You are viewing a plain text version of this content. The canonical link for it is here.

Posted to common-user@hadoop.apache.org by Dejan Menges <de...@gmail.com> on 2015/06/10 13:22:15 UTC

When is DataNode 'bad'?

Hi,

>From time to time I see some reduces failing with this:

Error: java.io.IOException: Failed to replace a bad datanode on the
existing pipeline due to no more good datanodes being available to try.

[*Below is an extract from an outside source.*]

DFT results

With r2SCAN meta-GGA, we obtain for orthorhombic BaCaO2 (space group Pnma) (temp. 600 K) a phonon frequency below which 50% of the heat is carried for a grain size of 100 nm of 68 cm^-1 and a phonon frequency below which 90% of the heat is carried for a grain size of 100 nm of 324 cm^-1.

The
current failed datanode replacement policy is DEFAULT, and a client may
configure this via
'dfs.client.block.write.replace-datanode-on-failure.policy' in its
configuration.

I don't see any issues in HDFS during this period (for example, for
specific node on which this happened, I checked the logs, and only thing
that was happening at that specific point was that pipeline was
recovering).

So not quite sure how there's no more good datanodes in cluster of 15 nodes
with replication factor three?

Also, regarding
http://blog.cloudera.com/blog/2015/03/understanding-hdfs-recovery-processes-part-2/
- there is parameter called dfs.client.block.write.replace-datanode-on-
failure.best-effort which I can not find currently. From which Hadoop
version this parameter can be used, and how much sense it makes to use it
to avoid issues like this one from above?

It's about Hadoop 2.4, Hortonworks 2.1, and currently preparing upgrade to
2.2 and not sure if this is maybe some known issue or something I don't get.

Thanks a lot,
Dejan